* **Exercise directions**: Give back exactly the lines of the material below, starting with the line with "With r²SCAN50, we" and going on through the line with "With HSE06, we obtain for cubic".
Start of Exercise data
Calculated properties

Calculations on Au2 La1 Li1 Zn2 (space group C2/m) with r²SCAN yield a computed band gap of 0.00 eV.

With HSE06, we obtain for ordered HgS0.25Se0.5Te0.25 (space group I-42m) a computed band gap of 0.00 eV.

With LDA, we obtain for ordered Sn0.5Ge0.5S0.5Se0.5 (space group Pm) a computed band gap of 0.34 eV.

With MS1, we obtain for tetragonal SiS2 (space group I-42d) (at 6 GPa) a computed band gap of 3.06 eV.

With r²SCAN, we obtain for ordered HgBeSe0.5Te1.5 (space group P3m1) (remark: doubtful: the gap is so narrow that the bands may be crossed or inverted) a computed band gap of 0.06 eV.

With HSE06, we obtain for Ca3SiO (space group Pnma) (at 4.5 GPa) a computed band gap of 0.50 eV. In experiments on Ca3SiO (Pnma) at ambient pressure, the band gap is 0.87 eV (powder, diffuse reflectance).

Calculations on Hf2 Se4 Te2 V1 (space group C2/m) (external pressure of 6 GPa) with v2-sregTM yield a computed band gap of 0.00 eV.

With rMS-RPBEl, we obtain for Cr7 Ga1 (space group I4/mmm) a computed band gap of 0.00 eV.

Calculations on ordered MgW0.5Mo0.5 (space group P4mm) with BEEF-vdW yield a computed band gap of 0.00 eV.

With HSE06, we obtain for In2GaAlN4 (space group Imm2) (+2% biaxial strain in the (001) plane) a computed band gap of 1.37 eV.

Calculations on Mg2Ta3O8 (space group C2/m) with WC (remark: doubtful: a missing or small moment may come from starting with too little spin, or none) yield a computed band gap of 0.00 eV.

With HSEsol, we obtain for Ba4 O12 Ru1 Sn2 Ti1 (space group R-3m) a computed band gap of 2.18 eV.

Calculations on In3 Pd2 Pt1 Ti3 (space group P-62m) (+3.6% [0001] uniaxial strain, lateral dimensions fixed) with HSE06 yield a computed band gap of 0.00 eV.

With LDA, we obtain for Ag2 As1 Mn2 S6 (space group C2/m) (spin polarization neglected) a computed band gap of 0.00 eV.

With r²SCAN50, we obtain for MgBeMn2Te4 (space group Cm) a computed band gap of 4.91 eV.

With HSE06, we obtain for F5 K1 Mn1 Rb1 (space group Pmmm) a computed band gap of 3.00 eV.

With HSEsol, we obtain for Ag2 Ga1 Zr1 (space group Fm-3m) a computed band gap of 0.00 eV.

With LDA, we obtain for Ti3Pd2PtGe2Si (space group Amm2) (+3% uniaxial strain along [001]) a computed band gap of 0.00 eV.

Calculations on Ag1 Bi1 (space group Cmcm) with PBEsol yield a computed band gap of 0.00 eV. Experimentally, Ag1 Bi1 (phase not stated) has a band gap of 0 eV (a metal, no gap).

Calculations on Ag1 S1 Te1 Y1 (space group R-3m) (lattice fixed to that of YAuSTe) with HSE06 yield a computed band gap of 1.42 eV.

Calculations on Ag2 Ba1 Cu1 In1 (space group I4mm) (-1.5% [001] uniaxial strain) with r²SCAN yield a computed band gap of 0.00 eV.

Calculations on zirconium oxide (space group Pca21) (ε_biax = +3% in the (010) plane, all other strains zero) with LDA yield a computed band gap of 3.87 eV. Experimentally, unstrained ZrO2 (phase not stated) has a band gap of 5.8 eV (indirect).

With HSE06, we obtain for cubic perovskite AlBiO3 (space group Pm-3m) a computed band gap of 2.81 eV.

Calculations on Mo1 S4 Se2 Ti2 (space group Cm) with rev-vdW-DF2 yield a computed band gap of 0.00 eV.

With r²SCAN+rVV10, we obtain for rutile stannic oxide (space group P42/mnm) (+1.6% [110] uniaxial strain, lateral dimensions fixed) a computed band gap of 1.66 eV. As measured, unstrained SnO2 (rutile, P42/mnm) has a band gap of 3.5 eV.

Calculations on Ca2SbI (space group P3m1) (on the lattice of Ca2BiI) with SCAN yield a computed band gap of 2.00 eV.

With HSE06+D3(BJ), we obtain for C6 F8 O4 (space group P-1) (external pressure of 3 GPa) a computed band gap of 4.37 eV.

With r²SCAN+D3(BJ), we obtain for ordered TaW0.5Mo0.5Se4 (space group P-6m2) (-1.6% [11-20] uniaxial strain) a computed band gap of 0.00 eV.

With HSE12, we obtain for brannerite-type ZnV2O6 (space group C2/m) (+2% uniaxial strain along [001], other dimensions held) a computed band gap of 4.14 eV. Experimentally, unstrained ZnV2O6 (C2/m) has a band gap of 2.09 eV (powder, diffuse reflectance).

With PBEsol, we obtain for Cu6 Sn1 (space group R-3m) a computed band gap of 0.00 eV.

With HSE12s, we obtain for Mo1 Re4 Ta2 (space group C2/m) a computed band gap of 0.00 eV.

With CAM-B3LYP, we obtain for Br2 I1 Pb1 (space group C2/m) a computed band gap of 3.95 eV.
End of Exercise data
* **Task solution**:
With r²SCAN50, we obtain for MgBeMn2Te4 (space group Cm) a computed band gap of 4.91 eV.

With HSE06, we obtain for F5 K1 Mn1 Rb1 (space group Pmmm) a computed band gap of 3.00 eV.

With HSEsol, we obtain for Ag2 Ga1 Zr1 (space group Fm-3m) a computed band gap of 0.00 eV.

With LDA, we obtain for Ti3Pd2PtGe2Si (space group Amm2) (+3% uniaxial strain along [001]) a computed band gap of 0.00 eV.

Calculations on Ag1 Bi1 (space group Cmcm) with PBEsol yield a computed band gap of 0.00 eV. Experimentally, Ag1 Bi1 (phase not stated) has a band gap of 0 eV (a metal, no gap).

Calculations on Ag1 S1 Te1 Y1 (space group R-3m) (lattice fixed to that of YAuSTe) with HSE06 yield a computed band gap of 1.42 eV.

Calculations on Ag2 Ba1 Cu1 In1 (space group I4mm) (-1.5% [001] uniaxial strain) with r²SCAN yield a computed band gap of 0.00 eV.

Calculations on zirconium oxide (space group Pca21) (ε_biax = +3% in the (010) plane, all other strains zero) with LDA yield a computed band gap of 3.87 eV. Experimentally, unstrained ZrO2 (phase not stated) has a band gap of 5.8 eV (indirect).

With HSE06, we obtain for cubic perovskite AlBiO3 (space group Pm-3m) a computed band gap of 2.81 eV.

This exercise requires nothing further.